Several years later, Murray pointed out the common ground. He cited the excellent view out through deep glass and over a low nose, despite the low seating position. He mentioned the usability, the ease of ingress and egress even for tall people, the excellent air-con system hidden away in the nose to keep the dashboard low.
Then there was the suspension, its job helped by using relatively small, light wheels and tyres with compliant sidewalls. The front suspension included a ‘compliance link’ between the rearward wishbone mounts and the chassis, offering remarkable suppleness with no loss in precision.
It’s well known that Ayrton Senna helped develop the NSX, but the nub of its appeal is that it was the first mid-engined semi-supercar built to big-company standards with durability and sophistication to match. Most of its components are unique to the model but they’re still engineered to the usual Honda standards. And while it might have looked better with a shorter tail, it does mean you have a very usable boot for touring.

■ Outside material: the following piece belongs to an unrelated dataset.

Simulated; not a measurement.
{"material": "amorphous SiO₂/largely crystalline HfO₂ with an oxide layer of 75% Pm and 25% W", "family": "dipole layers between amorphous silica and largely crystalline hafnia", "design": {"dopant": "W", "codopant": "Pm", "share": 75}, "added_cations_1e14_per_cm2": {"Pm": 5.44, "W": 1.81}, "method": "Learned potentials made this structure. NEP89 quenched the two films, and PET-MAD relaxed them, and then, with every mass set to 25 u, melted the middle of the stack at 5000 K, held it at 3200 K for 4.5 ps, cooled it to 1400 K in 9 ps and then to 100 K, and relaxed it. r²SCAN in our DFT code at 500 eV (PAW, Γ point, dipole correction) then relaxed it for up to 12 steps, towards 0.12 eV/Å. Atoms tagged 0 stayed where the potentials put them, and those tagged 2 moved as one body. The undoped stacks' and crystalline oxides' values were calculated beforehand in our DFT code, with the same PAW files. A threshold shift is the vacuum step of a blank, which is the same stack with a layer of HfO₂, less this stack's. The learned potential is poor for open 4f shells, so it melted La in place of Pm, and only the DFT relaxation tells the two apart. There Pm is trivalent, with its 4f electrons held in the core, so their levels are left out of the gap.", "check_against_measurements": "This method missed its check: for six elements, differences between mean shifts were 0.32 V off, where 0.25 was allowed and predicting no change gives 0.44. That supports a large change's direction, and not its size. The other quantities are unchecked. No measured shift was compared for Pm. No measured shift was compared for W.", "limits": "There is no silicon channel, gate metal or fixed charge, and the layer was put at the interface by hand. The potentials have no explicit long-range electrostatics. PET-MAD's energies favour large dipoles more than r²SCAN's do, so it probably exaggerates differences between layers. The slab's free faces can set its gap. The melt's height is fixed by an assumed volume for each oxide, which the added thickness mostly repeats.", "note": "This is one small glass. Its step scatters from glass to glass by 0.6 to 1.2 V, depending on the layer, so only the mean of many is a prediction. A state's shares are as our DFT code divides it among the atoms, and another division would give other shares.", "caution": "Some of these results are doubtful; see the notes after them.", "zero_of_the_shifts": "The blank only adds HfO₂ to HfO₂, which should shift nothing, yet its vacuum step lies 0.26 ± 0.05 V from that of the stack with no layer, for an unknown cause. So the zero of these shifts is unsure by about that much, and those from the blank were mostly more negative than the measured ones.", "threshold_shift_of_all_cells_V": {"mean": -0.418, "standard_error": 0.075, "cells": 128, "mean_from_the_stack_with_no_layer": -0.153}, "r2SCAN": {"vacuum_step_hafnia_less_silica_eV": -1.162, "slab_gap_eV": 3.629, "highest_filled_state_shares": {"O": 0.94, "Si": 0.0, "Hf": 0.02, "Pm": 0.04, "W": 0.0}, "lowest_empty_state_shares": {"O": 0.38, "Si": 0.0, "Hf": 0.06, "Pm": 0.06, "W": 0.5}, "threshold_shift_V": 0.414, "largest_force_left_eV_per_angstrom": 0.399, "dopants": {"Pm": {"effective_coordination_number": 4.94, "oxygen_bond_angstrom": 2.347, "share_of_its_oxygens_on_Si": 0.2, "share_of_its_oxygens_on_Hf": 0.56}, "W": {"effective_coordination_number": 4.67, "oxygen_bond_angstrom": 1.859, "share_of_its_oxygens_on_Si": 0.0, "share_of_its_oxygens_on_Hf": 0.45}}, "Si_O_Si_bridges": 44, "oxygens_on_one_Si": 8, "O_O_bonds": 0}, "structure_from_the_learned_potentials": {"cell_angstrom": [10.5, 10.5, 30.0], "elements": "O Si Si O Si Si O O O O O O O O Si Si O Si O O Si O Si O O O O O O O O O Si Si Si Si O Si O O O O O O O O O Si Si Si O O Si O Si Si Si O O Si O Si O O O O O O O O Si O O O O Hf O Hf Hf O O Hf O O Hf O O O O O O O O O Hf O O O O Hf Hf O Hf Hf Hf O O Hf O Hf O O Hf Hf Hf O Hf O Hf Hf O Hf O O O O O O O O O O O O Hf O O Hf O O Hf Hf O O Pm O O O O W O O O Pm O O Pm O O O Pm O Pm Pm W O O", "tags": "00111101010010011110101010000111100000111001111110000100010111100000100121211221211121122222111212121221122221222221121211111112212111122221121211111111111111111111111", "positions_angstrom": [[3.792, 8.636, 7.815], [7.759, 6.128, 6.082], [9.775, 1.248, 9.654], [5.492, 9.247, 12.444], [10.494, 8.783, 9.099], [2.119, 9.467, 11.212], [2.529, 9.743, 5.886], [4.22, 5.114, 9.996], [0.84, 8.974, 7.689], [9.67, 7.345, 9.235], [9.82, 1.981, 8.217], [0.315, 0.647, 6.197], [0.988, 8.596, 10.391], [5.934, 2.507, 5.791], [5.158, 8.145, 8.556], [5.866, 0.332, 12.006], [0.942, 8.569, 17.043], [3.19, 1.132, 9.242], [4.12, 3.908, 12.28], [5.305, 6.587, 8.174], [0.824, 1.299, 12.296], [7.894, 6.068, 7.693], [3.837, 5.335, 11.548], [7.062, 10.428, 5.746], [6.46, 3.078, 9.854], [6.581, 5.103, 5.634], [7.075, 1.338, 7.944], [5.059, 8.904, 5.508], [7.426, 7.683, 5.673], [5.107, 8.278, 10.13], [3.078, 8.373, 11.874], [6.19, 0.475, 10.397], [7.879, 3.523, 10.58], [0.003, 4.905, 6.221], [1.467, 10.311, 6.97], [2.9, 5.617, 6.015], [6.392, 8.9, 7.814], [5.436, 4.038, 6.099], [2.298, 5.739, 11.6], [4.82, 6.543, 12.133], [8.65, 2.079, 10.437], [0.161, 3.307, 6.068], [8.515, 2.015, 5.895], [7.807, 3.91, 12.115], [1.404, 10.262, 12.404], [0.549, 1.393, 10.65], [3.135, 2.402, 10.261], [0.758, 2.342, 19.903], [6.099, 1.597, 9.214], [7.073, 1.446, 6.325], [10.377, 5.223, 7.82], [4.625, 1.343, 8.523], [3.629, 8.592, 6.179], [8.716, 4.834, 9.862], [6.535, 8.962, 6.174], [9.963, 1.967, 6.597], [4.356, 5.309, 8.439], [2.115, 2.232, 12.643], [9.2, 5.596, 5.5], [3.508, 2.456, 11.867], [3.028, 10.32, 10.191], [4.654, 8.097, 11.665], [9.595, 10.122, 9.361], [1.372, 5.433, 5.547], [4.016, 4.548, 5.428], [2.956, 5.472, 7.64], [5.168, 4.098, 7.714], [2.117, 0.875, 8.044], [0.604, 4.517, 13.484], [3.246, 7.139, 5.607], [9.157, 5.873, 8.672], [6.03, 1.378, 18.764], [4.271, 7.458, 24.572], [6.011, 9.073, 19.005], [0.773, 10.272, 24.527], [6.0, 0.039, 20.423], [4.213, 9.221, 20.914], [0.773, 3.652, 23.037], [4.273, 8.904, 23.05], [7.743, 1.23, 20.562], [6.025, 5.067, 22.556], [2.566, 5.427, 20.289], [7.532, 6.509, 20.176], [6.336, 5.644, 15.665], [4.272, 3.651, 23.04], [2.409, 6.987, 18.928], [0.834, 9.184, 20.784], [6.024, 10.317, 22.566], [0.772, 5.018, 24.512], [7.77, 10.272, 24.527], [7.775, 5.019, 24.512], [2.523, 5.066, 22.556], [7.765, 3.971, 20.919], [4.289, 2.426, 17.178], [2.562, 0.106, 20.52], [7.77, 2.214, 24.568], [0.705, 6.339, 20.551], [7.77, 7.459, 24.571], [2.137, 1.847, 19.149], [6.021, 6.314, 24.142], [7.911, 8.195, 18.978], [4.27, 2.212, 24.57], [0.773, 8.906, 23.053], [1.609, 7.423, 15.493], [7.769, 2.731, 19.113], [2.523, 2.537, 22.755], [9.523, 7.791, 22.761], [7.772, 8.905, 23.051], [9.521, 10.318, 22.571], [5.992, 5.218, 20.519], [6.021, 7.791, 22.759], [2.522, 10.318, 22.568], [9.522, 6.312, 24.142], [9.521, 1.07, 24.151], [2.522, 6.314, 24.142], [7.474, 2.559, 17.113], [9.405, 5.434, 20.311], [0.772, 2.214, 24.567], [9.469, 0.146, 20.532], [6.022, 1.066, 24.149], [2.719, 9.606, 18.763], [0.7, 8.051, 19.011], [4.643, 7.177, 17.341], [4.264, 1.23, 20.572], [0.792, 3.807, 20.623], [10.123, 1.566, 13.266], [9.003, 4.334, 18.712], [9.521, 2.539, 22.757], [4.276, 10.27, 24.524], [7.807, 9.238, 20.915], [4.273, 5.018, 24.513], [1.71, 2.938, 15.803], [0.566, 7.528, 13.857], [0.778, 1.188, 21.071], [4.144, 8.059, 19.017], [9.523, 5.066, 22.555], [6.02, 2.538, 22.756], [7.771, 3.653, 23.038], [2.523, 7.792, 22.76], [4.251, 3.969, 20.945], [4.214, 2.75, 19.147], [2.522, 1.069, 24.15], [5.986, 4.01, 18.924], [0.772, 7.458, 24.571], [8.377, 5.506, 16.721], [7.086, 0.726, 12.905], [3.05, 8.806, 15.33], [4.722, 10.428, 16.711], [3.067, 4.381, 18.689], [0.781, 4.339, 15.245], [9.838, 1.894, 19.225], [0.242, 5.865, 16.262], [7.091, 0.113, 15.957], [8.102, 2.438, 13.889], [5.779, 2.381, 15.13], [7.56, 7.751, 17.107], [0.319, 6.362, 12.074], [4.44, 6.507, 20.339], [4.547, 1.279, 12.255], [9.485, 9.496, 18.906], [2.488, 0.105, 16.547], [9.549, 6.898, 18.779], [5.755, 8.389, 15.793], [4.435, 4.73, 16.312], [6.024, 1.394, 16.59], [2.493, 5.569, 15.277], [9.549, 3.764, 15.5]]}, "structure_after_r2SCAN": {"cell_angstrom": [10.5, 10.5, 30.0], "elements": "O Si Si O Si Si O O O O O O O O Si Si O Si O O Si O Si O O O O O O O O O Si Si Si Si O Si O O O O O O O O O Si Si Si O O Si O Si Si Si O O Si O Si O O O O O O O O Si O O O O Hf O Hf Hf O O Hf O O Hf O O O O O O O O O Hf O O O O Hf Hf O Hf Hf Hf O O Hf O Hf O O Hf Hf Hf O Hf O Hf Hf O Hf O O O O O O O O O O O O Hf O O Hf O O Hf Hf O O Pm O O O O W O O O Pm O O Pm O O O Pm O Pm Pm W O O", "tags": "00111101010010011110101010000111100000111001111110000100010111100000100121211221211121122222111212121221122221222221121211111112212111122221121211111111111111111111111", "positions_angstrom": [[3.792, 8.636, 7.815], [7.759, 6.128, 6.082], [9.755, 1.276, 9.662], [5.478, 9.325, 12.44], [10.51, 8.799, 9.096], [2.08, 9.48, 11.22], [2.529, 9.743, 5.886], [4.284, 5.056, 9.977], [0.84, 8.974, 7.689], [9.675, 7.352, 9.233], [9.82, 1.981, 8.217], [0.315, 0.647, 6.197], [1.028, 8.567, 10.341], [5.934, 2.507, 5.791], [5.158, 8.145, 8.556], [5.89, 0.425, 11.974], [0.407, 9.391, 16.157], [3.182, 1.146, 9.247], [3.883, 4.003, 12.25], [5.305, 6.587, 8.174], [0.743, 1.342, 12.308], [7.894, 6.068, 7.693], [3.739, 5.408, 11.447], [7.062, 10.428, 5.746], [6.445, 3.112, 9.84], [6.581, 5.103, 5.634], [7.075, 1.338, 7.944], [5.059, 8.904, 5.508], [7.426, 7.683, 5.673], [5.096, 8.329, 10.128], [3.087, 8.48, 11.939], [6.225, 0.493, 10.373], [7.856, 3.523, 10.603], [0.003, 4.905, 6.221], [1.467, 10.311, 6.97], [2.9, 5.617, 6.015], [6.392, 8.9, 7.814], [5.436, 4.038, 6.099], [2.261, 5.932, 11.261], [4.745, 6.574, 12.068], [8.586, 2.069, 10.401], [0.161, 3.307, 6.068], [8.515, 2.015, 5.895], [7.818, 3.889, 12.128], [1.257, 10.281, 12.337], [0.485, 1.533, 10.687], [3.06, 2.422, 10.252], [0.268, 3.393, 19.05], [6.101, 1.625, 9.206], [7.073, 1.446, 6.325], [10.377, 5.223, 7.82], [4.625, 1.343, 8.523], [3.629, 8.592, 6.179], [8.732, 4.861, 9.888], [6.535, 8.962, 6.174], [9.963, 1.967, 6.597], [4.356, 5.309, 8.439], [2.117, 2.14, 12.72], [9.2, 5.596, 5.5], [3.45, 2.497, 11.855], [2.98, 10.348, 10.201], [4.638, 8.14, 11.666], [9.633, 10.139, 9.395], [1.372, 5.433, 5.547], [4.016, 4.548, 5.428], [2.956, 5.472, 7.64], [5.168, 4.098, 7.714], [2.117, 0.875, 8.044], [0.566, 4.669, 13.072], [3.246, 7.139, 5.607], [9.157, 5.873, 8.672], [5.475, 2.446, 17.968], [3.772, 8.511, 23.708], [5.522, 10.138, 18.139], [0.274, 11.325, 23.664], [5.517, 1.094, 19.566], [3.71, 10.261, 20.053], [0.274, 4.705, 22.174], [3.774, 9.957, 22.186], [7.255, 2.289, 19.671], [5.526, 6.12, 21.692], [2.07, 6.46, 19.44], [7.031, 7.587, 19.368], [5.997, 6.87, 14.858], [3.773, 4.704, 22.176], [1.948, 7.997, 18.037], [0.359, 10.22, 19.954], [5.526, 11.37, 21.702], [0.273, 6.071, 23.649], [7.272, 11.324, 23.663], [7.276, 6.072, 23.649], [2.024, 6.119, 21.693], [7.248, 5.033, 20.058], [4.027, 3.628, 16.295], [2.052, 1.149, 19.648], [7.271, 3.267, 23.704], [0.224, 7.393, 19.695], [7.271, 8.512, 23.707], [1.686, 2.918, 18.369], [5.523, 7.367, 23.279], [7.442, 9.243, 18.122], [3.772, 3.265, 23.707], [0.274, 9.959, 22.189], [1.183, 7.95, 14.901], [7.258, 3.793, 18.206], [2.024, 3.59, 21.891], [9.024, 8.844, 21.897], [7.274, 9.958, 22.188], [9.022, 11.371, 21.707], [5.495, 6.298, 19.656], [5.523, 8.844, 21.896], [2.023, 11.371, 21.704], [9.023, 7.366, 23.279], [9.022, 2.123, 23.288], [2.023, 7.366, 23.279], [7.007, 3.57, 16.241], [8.891, 6.485, 19.462], [0.274, 3.267, 23.703], [8.971, 1.206, 19.665], [5.523, 2.12, 23.286], [2.178, 10.614, 17.884], [0.222, 9.054, 18.202], [4.483, 8.007, 16.838], [3.764, 2.254, 19.751], [0.291, 4.856, 19.773], [10.156, 1.586, 13.428], [8.447, 5.419, 17.842], [9.023, 3.592, 21.893], [3.778, 11.323, 23.66], [7.323, 10.309, 20.057], [3.775, 6.07, 23.649], [1.09, 3.386, 15.573], [0.205, 7.761, 13.237], [0.269, 2.237, 20.217], [3.657, 9.076, 18.262], [9.024, 6.119, 21.691], [5.522, 3.591, 21.892], [7.272, 4.706, 22.174], [2.024, 8.845, 21.896], [3.783, 4.98, 20.074], [3.704, 3.774, 18.311], [2.023, 2.122, 23.286], [5.489, 5.124, 18.032], [0.274, 8.511, 23.708], [8.061, 6.515, 15.849], [7.064, 0.811, 12.926], [2.754, 9.209, 14.839], [4.116, 11.465, 15.709], [2.596, 5.422, 17.85], [0.499, 4.869, 14.839], [9.353, 2.968, 18.355], [-0.053, 6.5, 15.81], [6.72, 0.992, 15.743], [8.056, 2.578, 13.984], [5.623, 2.94, 14.192], [7.302, 8.727, 16.261], [0.206, 6.352, 11.636], [3.892, 7.557, 19.622], [4.534, 1.333, 12.162], [9.04, 10.526, 18.064], [1.852, 0.66, 15.54], [9.059, 7.931, 17.983], [5.452, 9.25, 15.149], [4.237, 5.933, 15.816], [5.442, 2.296, 15.808], [2.146, 6.081, 14.802], [9.172, 4.582, 14.854]]}, "notes_on_the_results": {"known_limit": "Where our DFT code holds a lanthanide's 4f shell in the core, it uses pslibrary's PAW files with an added f projector. That projector was set by agreement with VASP, so a repeat in VASP isn't wholly independent. "}, "run_times": ["melt and quench of 2 cells with the learned potential PET-MAD, 64 runs (167 atoms): 3,200 to 5,192 s each on 4 vCPUs (AMD EPYC, Intel Xeon).", "r²SCAN relaxation in our DFT code, 128 runs (167 atoms): 168 to 844 s each on 16 vCPUs (AMD EPYC, Intel Xeon).", "HSE06 single point in our DFT code, 4 runs (167 atoms): 476 to 1,114 s each on 16 vCPUs (AMD EPYC, Intel Xeon)."]}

Which NSX to buy? In Japan there were various special editions, but in the UK we just got the standard versions. The original 3.0 came with non-assisted steering, which initially seems slow around the centre but soon wins you over with its accuracy and feel. The four-speed automatic version adopted power steering but was slightly down on bhp. The popular targa loses little in structural stiffness.

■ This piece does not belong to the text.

"Al 0 -2 -2.189", "Al 0 2 -2.189", "Al 2 0 2.189", "Al -2 0 -2.189", "Al 0 -3.93 0", "Al 0 3.93 0", "Al 3.93 0 0", "Al -3.93 0 0", "Hf 0 0 4.38", "Hf 0 0 -4.38"]}, "Hf on the Al site 4d": {"place in the crystal, Å": [0.0, -1.962, -2.213], "nearest atoms, from there": ["Hf 0 0 0", "Al -2.015 -2.015 0", "Al 2.015 2.015 0", "Al -2.015 2.015 0", "Al 2.015 -2.015 0", "Hf 0 -1.985 2.233", "Hf -1.985 0 -2.233", "Hf 1.985 0 -2.233", "Hf 0 1.985 2.233", "Al 0 -1.965 -2.263", "Al -1.965 0 2.263", "Al 1.965 0 2.263", "Al 0 1.965 -2.263", "Al 0 -3.911 -0.017", "Al 0 3.911 -0.017", "Al 3.911 0 0.017", "Al -3.911 0 0.017", "Al 0 0 4.46", "Al 0 0 -4.46", "Al -1.983 -3.934 2.21", "Al 3.934 -1.983 -2.21", "Al -3.934 -1.983 -2.21", "Al 1.983 -3.934 2.21", "Al 1.983 3.934 2.21", "Al -1.983 3.934 2.21", "Al -3.934 1.983 -2.21", "Al 3.934 1.983 -2.21"]}, "Al on the Hf site": {"place in the crystal, Å": [0.0, 0.0, 0.0], "nearest atoms, from there": ["Al 0 0 0", "Al -1.954 -1.954 0", "Al 1.954 1.954 0", "Al -1.954 1.954 0", "Al 1.954 -1.954 0", "Al -2.004 0 2.19", "Al 0 -2.004 -2.19", "Al 0 2.004 2.19", "Al 2.004 0 -2.19", "Al 0 2.004 -2.19", "Al -2.004 0 -2.19", "Al 2.004 0 2.19", "Al 0 -2.004 2.19", "Hf 0 -3.943 0", "Hf 0 3.943 0", "Hf 3.943 0 0", "Hf -3.943 0 0", "Al 0 0 4.383", "Al 0 0 -4.383"]}}, "run_times": ["r²SCAN relaxation of the perfect crystal (4 atoms): 13 s on 8 vCPUs (AMD EPYC).", "r²SCAN relaxations from several starts, without symmetry, in the DFT code, 10 runs (63 to 65 atoms): 342 to 1,298 s each on 16 vCPUs (AMD EPYC, Intel Xeon).", "r²SCAN relaxation, 10 runs (255 to 257 atoms): 166 to 1,466 s each on 16 vCPUs (AMD EPYC, Intel Xeon).", "r²SCAN relaxation, 2 runs (257 atoms): 36 to 37 s each on one H200.", "r²SCAN relaxation (257 atoms): 36 s on one H100.", "r²SCAN search for lower electronic states in the DFT code, 8 runs (63 to 65 atoms): 258 to 512 s each on 16 vCPUs (AMD EPYC, Intel Xeon).", "PBEsol stresses of the perfect crystal, for its volume, in the DFT code (4 atoms): 16 s on 8 vCPUs (AMD EPYC).", "PBEsol search for lower electronic states in the DFT code, 8 runs (63 to 65 atoms): 118 to 416 s each on 16 vCPUs (AMD EPYC, Intel Xeon).", "RPBE stresses of the perfect crystal, for its volume, in the DFT code (4 atoms): 17 s on 8 vCPUs (AMD EPYC).", "RPBE search for lower electronic states in the DFT code, 8 runs (63 to 65 atoms): 87 to 258 s each on 16 vCPUs (AMD EPYC, Intel Xeon).", "r²SCAN residual resistivity in the DFT code, 22 runs (63 to 65 atoms): 52 to 710 s each on 16 vCPUs (AMD EPYC, Intel Xeon).", "r²SCAN residual resistivity in the DFT code (257 atoms): 48 s on one H100.", "PBEsol residual resistivity in the DFT code, 8 runs (255 to 257 atoms): 103 to 719 s each on 16 vCPUs (AMD EPYC, Intel Xeon).", "PBEsol residual resistivity in the DFT code (257 atoms): 37 s on one H100.", "RPBE residual resistivity in the DFT code, 8 runs: 94 to 769 s each on 16 vCPUs (AMD EPYC, Intel Xeon).", "RPBE residual resistivity in the DFT code (257 atoms): 40 s on one H100.", "LAK stresses of the perfect crystal, for its volume, in the DFT code (4 atoms): 22 s on 8 vCPUs (AMD EPYC).", "LAK residual resistivity in the DFT code, 8 runs: 91 to 274 s each on 16 vCPUs (AMD EPYC, Intel Xeon).", "LAK residual resistivity in the DFT code (257 atoms): 52 s on one H100.", "r²SCAN+SOC residual resistivity in the DFT code, 8 runs (63 to 65 atoms): 238 to 1,547 s each on 16 vCPUs (AMD EPYC, Intel Xeon).", "r²SCAN single point on the perfect supercell in the DFT code, 2 runs (64 to 256 atoms): 9 to 116 s each on 16 vCPUs (AMD EPYC).", "PBEsol single point on the perfect supercell in the DFT code (256 atoms): 89 s on 16 vCPUs (AMD EPYC).", "RPBE single point on the perfect supercell in the DFT code (256 atoms): 75 s on 16 vCPUs (AMD EPYC).", "r²SCAN stresses of the perfect crystal, for its volume, in the DFT code (4 atoms): 22 s on 8 vCPUs (Intel Xeon).", "r²SCAN residual resistivity in the DFT code, 7 runs (255 to 257 atoms): 28 to 46 s each on one H200.", "RPBE residual resistivity in the DFT code, 7 runs (255 to 257 atoms): 25 to 35 s each on one H200.", "LAK residual resistivity in the DFT code, 7 runs (255 to 257 atoms): 32 to 49 s each on one H200.", "PBEsol residual resistivity in the DFT code, 3 runs (255 to 256 atoms): 31 to 37 s each on one H200."]}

With the 3.2 came new electric power steering across the range, a 20bhp power lift to 276bhp, and more torque peaking at a lower speed (a high 5300rpm rather than a very racy 6500rpm). The auto, meanwhile, stayed with 3.0 litres, but slushbox NSXs are pretty rare in the UK. Somehow they rather miss the whole point of the car…
'I bought one'
Barry Harber - ‘At the time the NSX came out I was friendly with my local Honda dealer, and they had a white one in. I was drooling… “Take it for a run,” they said, “and don’t bend it.” I fell in love. I knew that one day I’d have to have one.

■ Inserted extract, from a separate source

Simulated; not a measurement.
{"formula": "EuHfO3Cl", "space_group": "C2/m", "property": "magnetic ground state among collinear orders", "method": {"name": "r²SCAN", "program": "dft", "known_error": "On compounds whose moments are Eu's in our tests, it told rightly whether a magnet has a net moment or is an antiferromagnet in 40 of 65, gave a net moment to 25 of the 51 antiferromagnets, and gave moments to all 6 that have no magnetic order. Its competing phases and elements may have used any of our builds. Put on one zero, their energies agreed within 0.13 meV per atom in nine of ten, but about one magnetic run in fifty ended in another state."}, "notes": ["The moments are spins alone, and a site's is that within a sphere whose radius is about 0.4 of its atom's shortest bond.", "A label such as O2 counts that element's sites, in the structure's order.", "The values with spin–orbit coupling rest on a further run, with no atom moved and the spins started along c. All the others leave it out.", "r²SCAN puts Eu's filled 4f levels too high, which narrows the gap of a compound of divalent Eu or closes it, and its volume can be 5% too small. It also binds trivalent Eu too weakly, by about 0.6 eV for each Eu atom beyond its usual error, in our test against measurement.", "Beside the open 4f shell of trivalent Ce, Eu or Yb, the gap in r²SCAN usually opens at the 4f levels, and was 4 to 8 times too narrow in our tests on five oxides."], "caution": "Some of these results are doubtful; see the notes after them.", "structure": {"cell": {"a": 10.429, "b": 4.001, "c": 10.18, "beta": 108.22}, "sites": [["Eu", "4i", 0.2233, 0, 0.1965], ["Hf", "4i", 0.3833, 0, 0.5729], ["O", "4i", 0.1718, 0, 0.4313], ["O", "4i", 0.3483, 0, 0.7574], ["O", "4i", 0.4161, 0, 0.3749], ["Cl", "4i", 0.1134, 0, 0.8997]], "relaxed_in": "r²SCAN", "starting_structure": "a calculated one, made by putting other elements into a structure from the Materials Project or the Crystallography Open Database and relaxing it with the learned potential PET-OMat"}, "values": {"magnetic_order": "ferromagnetic", "kind_of_order_is_decided_in_this_method": false, "net_moment_μB_per_formula_unit": 6.0, "magnetisation_T": 0.69, "site_moments_μB": {"Eu": 5.94, "O2": -0.08, "Cl": -0.04}, "with_spin_orbit": {"sizes_of_spin_moments_μB": {"Eu": 5.91}, "net_spin_moment_μB_per_formula_unit": 5.98}, "without_it_on_the_same_k_points": {"sizes_of_spin_moments_μB": {"Eu": 5.94}, "net_spin_moment_μB_per_formula_unit": 6.0}, "list_of_orders": [{"order": "parallel spins", "energy_meV_per_magnetic_atom": 0}, {"order": "spins opposed in none of the Eu–Eu pairs at 4.00 Å, all at 4.66 Å, all at 5.10 Å and none at 6.35 Å", "energy_meV_per_magnetic_atom": 0.2}, {"order": "spins opposed in none of the Eu–Eu pairs at 4.00 Å, none at 4.66 Å, none at 5.10 Å and all at 6.35 Å", "energy_meV_per_magnetic_atom": 0.5}, {"order": "spins opposed in none of the Eu–Eu pairs at 4.00 Å, all at 4.66 Å, all at 5.10 Å and all at 6.35 Å", "energy_meV_per_magnetic_atom": 0.7}, {"order": "spins opposed in all of the Eu–Eu pairs at 4.00 Å, half at 4.66 Å, all at 5.10 Å and half at 6.35 Å", "energy_meV_per_magnetic_atom": 3.6}]}, "ground_state": {"method": "r²SCAN", "program": "dft", "energy_above_hull_meV_per_atom": 30}, "notes_on_the_results": {"notes": ["By their coarse meshes of k-points, the list's energies can be several meV off.", "Its Eu has a moment of about 6 μB, which marks it as trivalent, or nearly so. The real trivalent ion has no moment in its ground state, since its orbital moment, which is left out here, cancels its spin. r²SCAN also puts its one empty majority-spin 4f level at or just above the Fermi level, which closes any real gap or makes it far too narrow.", "The magnetic order is undecided, since the lowest states are too close to rank with confidence. One of them has opposed spins and no net moment, and the values are for another.", "This is the lowest state found from 12 collinear starts. The list's distances and energies, per Eu, are from rougher runs with fewer k-points, on the structure relaxed from parallel spins. With the full k-points, and relaxed only where that promised a gain, the best other state lies 0.2 meV per Eu higher. The gap depends on the order: in r²SCAN and on the same k-points, another state, with opposed spins and no net moment, has a gap that is 0.08 eV wider. In the rougher runs, an opposed order at +3.8 meV per Eu has a gap in r²SCAN that is 0.34 eV wider than parallel spins'. The list leaves out further states, from +1.1 up."]}}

‘I bought this car in 2006. It’s a July 2003 car which had done only 4000 miles from new. I used it as a daily driver to begin with, covering 19,000 miles up and down the country, but after 19 months I realised it was too good to blat around the country. Now it lives in a barn under a cover, but the last two years we’ve driven it down to Poitiers in France. It gets an amazingly positive reaction wherever we go. Sometimes it’s “Like your Ferrari!”.
‘It’s the most undemanding of cars, and not a thing has gone wrong with it. Most Honda garages don’t have NSX people any more, but I get it serviced at Norton Way Honda in Letchworth. In the last four years the bills have been £195, £585, £272 and £247. That’s not bad for a supercar.’